> [Exercise aim] In the text on the read, validate, transform and publish workflow, which layer of 'data/input/admin.gpkg' does the ST_Read call load?

> [Text shown]
☆ ☆ ☆ ☆ ☆

A repeatable workflow: read → validate → transform → publish

This is the mental model that scales.

Read

Use GDAL-backed reading for GIS formats, or read from Parquet.

CREATE OR REPLACE TABLE src AS
SELECT *
FROM ST_Read('data/input/admin.gpkg', layer='adm1');

Or:

CREATE OR REPLACE TABLE src AS
SELECT *
FROM read_parquet('data/input/admin_adm1.parquet');

Validate

Fix invalid and remove empties:

CREATE OR REPLACE TABLE cleaned AS
SELECT
  * EXCLUDE (geom),
  ST_MakeValid(geom) AS geom
FROM src
WHERE geom IS NOT NULL;

CREATE OR REPLACE TABLE cleaned AS
SELECT *
FROM cleaned
WHERE geom IS NOT NULL AND NOT ST_IsEmpty(geom);

Transform

Ensure SRID and reproject to your publishing CRS:

CREATE OR REPLACE TABLE projected AS
SELECT
  * EXCLUDE (geom),
  ST_Transform(geom, 4326) AS geom
FROM cleaned;

Publish

Export as Parquet (and optionally GeoParquet depending on your toolchain):

COPY projected
TO 'data/output/admin_adm1.parquet'
(FORMAT PARQUET);

Optional: add bbox columns before publishing (useful for prefilters):

CREATE OR REPLACE TABLE published AS
SELECT
  *,
  ST_XMin(geom) AS xmin,
  ST_YMin(geom) AS ymin,
  ST_XMax(geom) AS xmax,
  ST_YMax(geom) AS ymax
FROM projected;

COPY published
TO 'data/output/admin_adm1.parquet'
(FORMAT PARQUET);

Minimal reproducible project layout

A simple structure that scales from laptop experiments to CI builds:

geodata/
  input/
    admin.gpkg
    roads.shp
  sql/
    01_read.sql
    02_clean.sql
    03_project.sql
    04_publish.sql
  output/
    admin_adm1.parquet
  duckdb/
    pipeline.duckdb

Recommended practice:

keep SQL scripts small and single-purpose
publish versioned outputs (e.g., folder output/v2026_01_27/)

☆ ☆ ☆ ☆ ☆

> [Stored data]
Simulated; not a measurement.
{"formula": "Ca5Se4S", "space_group": "Immm", "property": "effective masses", "method": {"name": "r²SCAN+rVV10 without spin–orbit coupling or phonons, as the bare bands' conductivity masses, averaged over each edge's carriers at 300 K", "program": "The DFT code and BoltzTraP2 26.3.1", "known_error": "In our tests against HSE06 with spin–orbit coupling, r²SCAN's mean masses were 8% off for the electrons of 12 semiconductors and 13% off for the holes of nine, which were mostly too light."}, "notes": ["A carrier's mass is the harmonic mean over directions.", "The distance to the next band is the least at one k-point, among the states within 0.1 eV of the edge.", "Coordinates of k are in the reciprocal axes of the conventional cell.", "The remaining notes are on the crystal's structure and ground state.", "The gap in r²SCAN+rVV10 is typically 20 to 30% too narrow, by our tests."], "values": {"electron_mass_mₑ": 0.41, "electron_masses_by_direction_mₑ": {"along b": 0.39, "along a": 0.41, "along c": 0.43}, "electron_density_of_states_mass_mₑ": 1.0, "effective_density_of_conduction_states_at_300_K_per_cm3": 2.5e+19, "conduction_bottom_at": "zone-boundary point k = (0.5, 0, 0.5)", "distance_to_the_next_conduction_band_eV": 0.04, "hole_mass_mₑ": 0.75, "hole_masses_by_direction_mₑ": {"along a": 0.6, "along c": 0.83, "along b": 0.86}, "hole_density_of_states_mass_mₑ": 0.9, "effective_density_of_valence_states_at_300_K_per_cm3": 2.1e+19, "valence_top_at": "Γ", "distance_to_the_next_valence_band_eV": 0.0}, "structure": {"cell": {"a": 4.141, "b": 5.866, "c": 20.731}, "sites": [["Ca", "2a", 0, 0, 0], ["Ca", "4i", 0, 0, 0.2008], ["Ca", "4i", 0, 0, 0.4041], ["Se", "4j", 0.5, 0, 0.0995], ["Se", "4j", 0.5, 0, 0.3017], ["S", "2d", 0.5, 0, 0.5]], "relaxed_in": "r²SCAN+rVV10", "starting_structure": "a calculated one from the Alexandria database"}, "ground_state": {"method": "r²SCAN+rVV10", "program": "dft", "energy_above_hull_meV_per_atom": 6, "magnetic_order": "none"}, "run_times": {"this_property": ["r²SCAN+rVV10 single point with band energies (10 atoms, 40 k-points, bands at 48 k-points): 15 s on 4 vCPUs (AMD EPYC).", "r²SCAN+rVV10 single point with band energies, 5 runs (10 atoms, 40 k-points): from 16 s (bands at 188 k-points) to 30 s (bands at 320 k-points) on 16 vCPUs (AMD EPYC), summing to 1.9 min.", "BoltzTraP2, band interpolation and Boltzmann transport (10 atoms, 5 bands, 615 irreducible k-points): 32 s on 4 vCPUs (AMD EPYC).", "Together these used 34 vCPU-minutes."]}}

☆ ☆ ☆ ☆ ☆

> [Result for this exercise] adm1